What Is the Purpose Clause Used for?

As is clear from the name of the clause, it supplies the purpose of an action or its end; hence Final Clause, which is another name for the Purpose Clause.

The Purpose Clause answers the question "why?".

Ut or Ne?

The words "ut" (sometimes "uti") or "ne" normally introduce Purpose Clauses. Ut and ne are not interchangeable. One is positive; the other negative. Although the word may sound archaic, "lest" is a good translation for the "ne" in purpose clauses. Ut is translated something like "so that", so if "lest" bothers you, you can think of the English equivalent of the Latin "ne" as "so that not".

Examples*:

  • Clause of Purpose With Ut:
    ab aratro abduxerunt Cincinnatum, ut dictator esset (Cicero. Fin. 2.12), they brought Cincinnatus from the plough that he might be dictator.
  • Clause of Purpose With Ne:
    scalas parari iubet, ne quam facultatem dimittat (Caesar. Civ. 1.28), he orders scaling ladders to be got ready, in order not to let slip any opportunity.

When Does a Purpose Clause Use Something Other Than Ut or Ne?

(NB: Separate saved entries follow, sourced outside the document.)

S -17.474 -10.084 10.9
S -14.281 -10.09 10.904
S -11.108 -10.094 10.924
S -19.044 -7.343 10.949
S -15.883 -7.329 10.898
S -12.695 -7.331 10.926
S -17.466 -4.58 10.924
S -14.282 -4.586 10.897
S -11.101 -4.595 10.942
S -9.595 -7.394 11.024
S -7.929 -4.499 11.02

A periodic cell (AsMo16S32, charge +1), relaxed in r2SCAN+rVV10:
49
Lattice="6.3508 -3.6667 -6.1949 0 7.3333 -6.1949 6.3508 3.6667 6.1949" pbc="T T T"
As 7.978 4.731 -9.113
S 4.774 6.384 -7.768
S 7.93 0.949 -7.735
S 6.269 3.585 -7.674
S 3.176 3.666 -7.744
Mo 3.183 1.831 -6.185
Mo 4.745 4.581 -6.158
Mo 11.128 4.593 -6.175
Mo 6.312 7.339 -6.184
Mo 9.566 7.336 -6.186
Mo 6.304 1.793 -6.139
Mo 7.932 4.546 -6.147
S 6.337 -1.8 -4.729
S 1.598 6.431 -4.698
S 4.725 0.875 -4.611
S 7.944 0.87 -4.63
S 6.333 3.648 -4.591
S 9.544 3.647 -4.61
S 3.154 3.662 -4.619
S 4.74 6.438 -4.629
S 7.939 6.423 -4.64
S 11.139 6.434 -4.633
S 3.193 1.841 -1.629
S 6.37 1.818 -1.594
S 9.524 1.823 -1.585
S 4.777 4.601 -1.594
S 7.944 4.598 -1.556
S 11.1 4.592 -1.572
S 6.354 7.342 -1.556
S 4.758 10.065 -1.577
S 7.934 -0.879 -1.489
S 3.245 7.26 -1.505
Mo 3.191 0.012 -0.056
Mo 1.597 2.755 -0.074
Mo 4.8 2.764 -0.075
Mo 7.942 2.743 -0.029
Mo 11.086 2.758 -0.047
Mo 3.216 5.459 0.038
Mo 6.342 5.503 -0.006
Mo 7.938 8.24 -0.011
S 3.222 1.874 1.443
S 9.523 1.848 1.543
S 6.35 1.855 1.533
S 7.931 4.57 1.543
S 4.798 4.548 1.563
S 6.361 7.329 1.565
S 7.941 2.738 4.609
S 6.337 5.509 4.584
Mo 6.348 3.676 6.147

A periodic cell (AsMo16S32, charge +1, atomic moments summing to 1.6 μB), relaxed in r2SCAN+rVV10:
49
Lattice="6.3508 -3.6667 -6.1949 0 7.3333 -6.1949 6.3508 3.6667 6.1949" pbc="T T T"
S 7.9 0.944 -7.757
S 6.324 3.675 -7.752
S 9.416 3.64 -7.668
Mo 6.338 -3.629 -6.16
Mo 7.882 -0.888 -6.23
Mo 9.477 1.821 -6.15
Mo 6.322 1.853 -6.187
Mo 4.73 4.572 -6.221
Mo 1.59 4.604 -6.146
Mo 7.872 4.606 -6.148
Mo 11.082 4.599 -6.135
S 4.731 6.41 -4.711
S 6.323 -1.789 -4.629
S 4.733 0.93 -4.636
S 7.883 0.91 -4.62
S 3.17 3.674 -4.616
S 6.293 3.674 -4.619
S 9.478 3.675 -4.598
S 1.588 6.458 -4.62
S 7.875 6.458 -4.621
S 11.082 6.456 -4.606
As 4.732 8.254 -2.94
S 4.731 -0.92 -1.594
S 3.131 1.862 -1.597
S 6.333 1.863 -1.595
S 9.504 1.851 -1.566
S 12.66 1.851 -1.567
S 7.913 4.611 -1.56
S 9.488 7.341 -1.555
S 7.92 -0.912 -1.548
S 11.082 -0.822 -1.487
S 4.732 4.629 -1.542
S 11.082 4.606 -1.548
S 6.398 7.306 -1.472
Mo 3.143 0.02 -0.045
Mo 6.32 0.021 -0.045
Mo 9.475 0.037 0.034
Mo 4.732 2.772 -0.046
Mo 7.932 2.78 -0.033
Mo 11.083 2.767 -0.001
Mo 6.336 5.489 0.047
Mo 9.492 5.519 0.01
S 3.123 1.872 1.491
S 6.34 1.873 1.492
S 9.492 1.877 1.566
S 4.73 4.566 1.578
S 7.931 4.577 1.578
S 6.334 7.342 1.599
S 7.893 2.753 4.65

You may find a purpose clause without the conjunctions ut or ne serving as markers, but you should see something else that serves the same function. This variation on the Purpose Clause is introduced by a relative adverb or the Relative Pronouns qui, quae, quod. These are called Relative Clauses of Purpose. Sometimes, you will find quo used as the conjunction introducing a purpose clause with a comparative.

Examples:

  • Ablative Quo With a Comparative:
    libertate usus est, quo impunius dicax esset (Cicero. Quinct. 11), he took advantage of liberty, that he might bluster with more impunity.
  • Relative Clause of Purpose:
    habebam quo confugerem (Cicero. Fam. 4.6.2), I had [a retreat] whither I might flee.

Which Tenses Does the Purpose Clause Take?

The tenses of the purpose clause are limited to the present or imperfect. Since this is a subjunctive construction, that means it's the present subjunctive (active or passive) or imperfect subjunctive (active or passive).

When Does It Take the Present Subjunctive?

The Present Subjunctive is used when the main verb is in the primary sequence of tenses.

  • The primary sequence includes the present and the future.
  • It also includes the Perfect Tense when English translates it as "have +verb +ed".

The tense of the verb in the main clause affects how you translate the main clause, but the present subjunctive verb in the Purpose Clause can be translated the same way regardless of the tense in the main clause.

When Does It Take the Imperfect Subjunctive?

The Imperfect Subjunctive is used when the main verb is in the secondary sequence of tenses. Note, however, that when the present tense is used in the main verb and the imperfect subjunctive is used in the dependent clause, the explanation may be that the main verb is an historical present.

  • The secondary sequence includes the imperfect, the simple perfect (aorist), and the pluperfect.

Again, the tense of the main verb affects the translation of the main clause, but the imperfect subjunctive may be translated the same way regardless of the main clause.